Your answer should be only the lines below from the one with "DFT-HSE06 run on Br4TlY" to the one with "DD-RSH-CAM with spin-orbit", repeated exactly, ends included.

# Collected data
────────────────────────────────────────

Compound  System  Theory  Remark  Result
amorphous InGaZnO4 with 6.9 OH per nm²  MoO2Cl2 adsorbed on a full inhibitor layer of butanethiol (bound by BuSH + OH* → C4H9S* + H2O; 5.2 per nm²), less one molecule per cell,, 1.16 nm² cell, gas at 10 Pa  transition-state theory on HSE06-D3(BJ)//r2SCAN+rVV10  not checked against measurements; one patch of a glass that a learned potential made; the slab has a lower form; with estimated vibrations  log10(equilibrium coverage) of the molecularly adsorbed species at 400 °C, as a fraction of sites and with reactions neglected -7.9
amorphous SiO₂ after drying, with exposed, strained Si and a free OH coverage of 1.4 per nm²  reaction [C4H9S]* + MoO2Cl2 → Cl* + [C4H9S]MoO2Cl at a full inhibitor layer of butanethiol (bound by BuSH → C4H9S* + H*; 0.7 per nm²), supercell area 1.45 nm², p_gas = 10 Pa  transition-state theory on ωB97M-V//r2SCAN+rVV10  not checked against measurements; one patch of a glass that a learned potential made; the slab has a lower form; with estimated vibrations  log10 of the net rate per site in s⁻¹ at 250 °C, ignoring competing reactions -5.2; log10 of the net rate per site in s⁻¹ at 400 °C, ignoring competing reactions -4.2; log10 of the net rate per site in s⁻¹ at 550 °C, ignoring competing reactions -3.6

Computed values

## Ba2Sc4ZrTiO12 (Pm)
PBEsol results
remark: doubtful
CBM effective mass: 5.39 m_e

Simulation summary

- CaGa2Al [Pnma], (001) face, film 11.2 angstroms in thickness: HISS calculated band-gap energy 0.00 eV
- Ni2AuIn [I-4m2]: r²SCAN cell parameter a 3.836 Å, unit-cell edge length c 7.857 Å, density 12.33 g/cm3, mean nearest-neighbour (NN) spacing 2.713 Å, minimum distance between any two atoms 2.713 Å
- MgAu8Ga2 [C2/m], (110) face, film 7.7 angstroms in thickness: r²SCAN calculated band-gap energy 0.00 eV
- CsYbS2 [R-3m], (11-20) face, film 7.9 angstroms in thickness: SCAN+rVV10 (remark: 4f levels left out) EA 1.58 eV
- BeCN2 [I-4m2], (100) face, film 8.9 angstroms in thickness: HISS calculated band-gap energy 6.02 eV
- Ta2Ru3Co3 [P-4m2], substitutional Fe on the Co site (Fe_Co) (next to 4 Co, 4 Ru and 4 Ta), 1 out of 12: GGA-PBEsol density of electronic states g(E) within roughly 0.4 eV on either side of the Fermi level 1.106 states/eV per atom, spin polarization near the Fermi level 0.03 %, total magnetization of the cell 0.804 Bohr magnetons, max. atomic spin moment ms 1.555 Bohr magnetons
- WC-type RuB, substitutional Mo on the Ru site (Mo_Ru), 1 out of 18: r²SCAN density of electronic states g(E) within roughly 0.4 eV on either side of the Fermi level 0.319 states/eV per atom
- Hf3ZrPt4Ga2Bi2 [C2]: PET-OMAD-S (machine-learned potential) formation energy -0.83 eV/atom
- IrNi2 [I4/mmm], (001) face, film 15.4 angstroms in thickness: r²SCAN specific surface energy 2.38 J m⁻²
- In2Al4P5As [P3m1], substitutional Sn on the In site (Sn_In) (site 1 of 2), Sn doping level: 25%: GGA-PBEsol (remark: doubtful) total magnetization of the cell 0.222 Bohr magnetons, max. atomic spin moment ms 0.028 Bohr magnetons
- Ba2PrSbO6 [R-3], neutral Pr vacancy (V_Pr), 40-atom host supercell: MGGAC calculated HOMO-LUMO gap 1.362 eV
- NbRu5Al4 [P4/mmm], (110) face, film 4.3 angstroms in thickness: HSE06 electron work function 4.65 eV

Computed values

PET-OMat-S (machine-learned potential) run on Hf4CdGaN2 [P-6m2] finished: bulk modulus = 140 GPa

Calculated properties

Er-doped wurtzite GaN with Er on 4.17% of cation sites, fully relaxed Ga46Er2N48 supercell, one special quasi-random structure | r2SCAN+rVV10 (remark: not checked against measurements) | squared thickness-mode coupling factor k_t²: 2.2 %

First-principles data

## Sc2WAl3 in P63/mmc
r²SCAN results
average interband contribution to Im(ε) in the 800–2500 nm range: 36

## Os2GdSi2 in I4/mmm, #139
r²SCAN results
average interband contribution to Im(ε) in the 800–2500 nm range: 22

## Ag5S2F2 in C2/m, #12
r²SCAN results
average interband contribution to Im(ε) in the 800–2500 nm range: 7.6

## GaAu5Sb in P4/mmm, #123
r²SCAN results
average interband contribution to Im(ε) in the 800–2500 nm range: 59

## Ru2UGd in P4/mmm, #123
r²SCAN results
average interband contribution to Im(ε) in the 800–2500 nm range: 48

## Sn5InSe6 in C2/m, #12
r2SCAN+rVV10 results
average interband contribution to Im(ε) in the 800–2500 nm range: 23

## γ-molybdenum monocarbide in P-6m2, #187
r²SCAN results
average interband contribution to Im(ε) in the 800–2500 nm range: 8.3

## In2Cu2RhNiZr2 in P-4m2, #115
r²SCAN results
average interband contribution to Im(ε) in the 800–2500 nm range: 28

## Au12Pd5Ba2 in R-3m, #166
r²SCAN results
average interband contribution to Im(ε) in the 800–2500 nm range: 26

## AlAg3Sr2Ge4 in P-4m2, #115
r²SCAN results
average interband contribution to Im(ε) in the 800–2500 nm range: 18

## VMn4Al3 in P4/mmm
r²SCAN results
average interband contribution to Im(ε) in the 800–2500 nm range: 24

## CuIrRhTi in Pmmm, #47
r²SCAN results
average interband contribution to Im(ε) in the 800–2500 nm range: 33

Calculated properties

DFT-HSE06 run on C2H2N3Cl (Cmc21, orthorhombic) finished: calculated band gap = 5.33 eV
r2SCAN+rVV10 run on As7Sb (R3m, rhombohedral) finished: calculated band gap = 0.00 eV
DFT-HSE06 run on YCuTe2 (P3m1) finished: calculated band gap = 1.19 eV; vs expt.: YCuTe2 (low-temperature trigonal, P-3m1): band gap = 0.6 eV (ceramic)
r2SCAN+rVV10 run on HgPd2Te (Fm-3m, cubic) finished: calculated band gap = 0.00 eV
DFT-r2SCAN run on Be18Co2Cr2Mo (Fd-3m, cubic) finished: calculated band gap = 0.00 eV
HSEsol run on ordered Mg0.75Zn0.25Te (P-43m, cubic) finished: calculated band gap = 2.74 eV
r2SCAN+U run on LiO9Te2V (P-1, triclinic) finished: calculated band gap = 2.50 eV
DFT-HSE06 run on magnesium hydroxide (Fdd2, orthorhombic) finished: calculated band gap = 6.93 eV
r2SCAN0 run on vaterite-type YBO3 (C2/c) finished: calculated band gap = 8.35 eV
DFT-HSE06 run on Br4TlY (P2/c, monoclinic) finished: calculated band gap = 4.46 eV
DFT-HSE06 run on pyrite-type silicon diphosphide (Pa-3, cubic) finished: calculated band gap = 0.00 eV; vs expt.: SiP2 (Pnma): optical gap = 2.06 eV (5.5 K, A-exciton photoluminescence)
DD-RSH-CAM with spin-orbit coupling run on Cl2NaTl (R-3m, rhombohedral) finished: calculated band gap = 4.90 eV
GW (G0W0 from r2SCAN) run on lithium hydrogen sulfate (P1, triclinic) finished: calculated band gap = 9.78 eV
r2SCAN+rVV10 run on chlorogermane (Cmc21, orthorhombic) finished: calculated band gap = 5.07 eV
DFT-r2SCAN run on As3Mn3NaZn (R-3m, rhombohedral) finished: calculated band gap = 0.00 eV
DFT-r2SCAN run on Li7NiN2 (P3m1) finished: calculated band gap = 0.00 eV
r2SCAN+rVV10 run on Cs2F6HgPb (R-3, rhombohedral) finished: calculated band gap = 2.54 eV
r2SCAN+U run on KMn2O3 (Cmc21) finished: calculated band gap = 0.00 eV
r2SCANh run on thallium(I) arsenate (I-42m, tetragonal) finished: calculated band gap = 1.34 eV
DFT-HSE06 run on BeLiP (P4/nmm, tetragonal) finished: calculated band gap = 1.77 eV
DFT-HSE06 run on CuLu2S4Tl (Cmcm, orthorhombic) finished: calculated band gap = 1.70 eV
DFT-PBE run on Cu7Gd2 (Cmcm, orthorhombic) finished: calculated band gap = 0.00 eV
DD-r2SCANH with spin-orbit coupling run on Li2O6TeZr (R3, rhombohedral) finished: calculated band gap = 6.06 eV; vs expt.: band gap = 4.08 eV
DFT-r2SCAN run on RbSnCl3 (Pnma), no spin finished: calculated band gap = 4.01 eV
DFT-HSE06 run on O6Tl3V (Cm, monoclinic) finished: calculated band gap = 1.38 eV
DFT-HSE06 run on barium thiosilicate (P21/m, monoclinic) finished: calculated band gap = 4.14 eV
GW (G0W0 from r2SCAN) run on La2S2Se (Pnma, orthorhombic), start: r²SCAN finished: calculated band gap = 1.71 eV
r2SCANh run on AuLi5O4 (C2/m, monoclinic) finished: calculated band gap = 3.45 eV
DFT-HSE06 run on COS (R3m) finished: calculated band gap = 5.90 eV
DFT-PBE run on SnS2O7 (Cc) finished: calculated band gap = 4.37 eV
r2SCAN+U run on Li2Co2GeO5 (P-1) finished: calculated band gap = 2.73 eV
DFT-HSE06 run on lutetium oxide (R-3c, rhombohedral), without spin polarization finished: calculated band gap = 5.87 eV; vs expt.: Lu2O3 (Ia-3): band gap = 5.5 eV (optical edge)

## GaHfTaO6 [P42nm], at 7.5 GPa
HSE06@PBE results
computed Eg^dir: 4.385 eV

## willemite-II trisilicon tetranitride [I-43d, no. 220], external pressure of 8 GPa
PBE0@PBE results
computed Eg^dir: 6.534 eV
measured: Si3N4 (cubic spinel, Fd-3m) at ambient pressure: band gap 4.8 eV (powder, soft X-ray absorption and emission spectroscopy)

## O5TaV [P21/m, no. 11], external pressure of 6 GPa
HSE06 results
computed Eg^dir: 3.203 eV

## GaInS6Y2 [P-6m2, no. 187], external pressure of 3 GPa
PBEsol results
computed Eg^dir: 0.480 eV

## AsPSnZn [I212121, no. 24]
HSE06@PBE results
computed Eg^dir: 0.845 eV

## AlGa3InP5 [R3m, no. 160], (0001) in-plane biaxial strain of +2.25%, no out-of-plane cell relaxation
HSE03 results
computed Eg^dir: 1.673 eV

## NaLaHfSnO6 [I-4], +0.8% uniaxial strain along [110]
PBE0@PBE results
computed Eg^dir: 6.910 eV

## enargite-type copper selenophosphate, ε_biax = -0.5% in the (100) plane
r2SCAN results
computed Eg^dir: 0.378 eV
measured: unstrained Cu3PSe4 (Pmn21): band gap 1.35 eV (optical band gap)

## sodium tetrathioarsenate [P-421c, no. 114]
PBE+D3(BJ) results
computed Eg^dir: 1.171 eV

## HfZrS4, sheet, +2.4% uniaxial strain along a shortest lattice vector
PBE results
computed Eg^dir: 1.314 eV

## cadmium metasilicate [R32, no. 155]
PBE results
computed Eg^dir: 2.007 eV
measured: CdSiO3 (P21/c): band gap 5.1 eV (powder, 10 K, synchrotron UV-VUV luminescence excitation edge)

## cadmium diphosphate [C2/m, no. 12], external pressure of 3 GPa
rSCAN results
computed Eg^dir: 4.235 eV

## Ga2GeO7Si [Cm, no. 8]
PBEsol results
computed Eg^dir: 3.132 eV

## W4Se5Te3 [P3m1], +0.75% biaxial strain in the (0001) plane
LDA results
remark: doubtful: the gap is so narrow that the bands may be crossed or inverted
computed Eg^dir: 0.527 eV

## ordered In0.5Ga0.5P [P3m1, no. 156]
HSE06+D3(BJ) results
computed Eg^dir: 1.505 eV
measured: In0.5Ga0.5P (alloy, F-43m): band gap 1.98 eV

## C5Si [P3m1], +0.75% biaxial strain in the (0001) plane
PBE0 results
computed Eg^dir: 5.147 eV

## ZrSnS2Se2 [P3m1]
HSE06@PBE results
computed Eg^dir: 1.553 eV

## magnesia [Fm-3m, no. 225], ε_biax = +1.6% in the (111) plane
GW (G0W0 from PBE) results
computed Eg^dir: 6.469 eV
measured: unstrained MgO (Fm-3m): band gap 7.8 eV

## AlGaO3 [R3, no. 146]
HSE06@PBE results
computed Eg^dir: 5.812 eV
measured: AlGaO3 (alloy, R-3c): band gap 6.45 eV (film, XPS energy-loss onset)

## cubic perovskite CaHfO3 [Pm-3m], at 3 GPa
GW (G0W0 from LDA) results
computed Eg^dir: 6.050 eV

## B3 silver(I) chloride, +2% axial strain in the [110] direction
GW (G0W0 from PBE) results
computed Eg^dir: 2.790 eV
measured: unstrained AgCl (Fm-3m): smallest direct gap 5.15 eV

## SrZrO3 [P4mm], at 5 GPa
LDA results
computed Eg^dir: 3.564 eV

## ClHNa2 [R-3m, no. 166]
HSE06@PBE results
computed Eg^dir: 5.182 eV

## Ge3Si13 [Cm], +1.6% biaxial strain in the (001) plane, other dimensions held
HSE06@PBE results
computed Eg^dir: 1.445 eV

Computed values

reduced-density amorphous InGaZnO4 (ρ = 4.75 g cm⁻³), In atom (bonded to 4 O; 3.24 Å from the defect) at interstitial H (charge -1; as H on metal; nearest metals Zn at 1.6 Å, In at 2.1 Å, Zn at 2.1 Å, Ga at 3.0 Å and In at 3.2 Å); r²SCAN (remark: such values missed their lab check, which had only other elements; a learned potential made the glass; usually not the lowest form at this charge); quadrupole coupling C_Q of ¹¹⁵In -324 MHz; field-gradient asymmetry η 0.48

────────────────────────────────────────

# TASK ANSWER
DFT-HSE06 run on Br4TlY (P2/c, monoclinic) finished: calculated band gap = 4.46 eV
DFT-HSE06 run on pyrite-type silicon diphosphide (Pa-3, cubic) finished: calculated band gap = 0.00 eV; vs expt.: SiP2 (Pnma): optical gap = 2.06 eV (5.5 K, A-exciton photoluminescence)
DD-RSH-CAM with spin-orbit coupling run on Cl2NaTl (R-3m, rhombohedral) finished: calculated band gap = 4.90 eV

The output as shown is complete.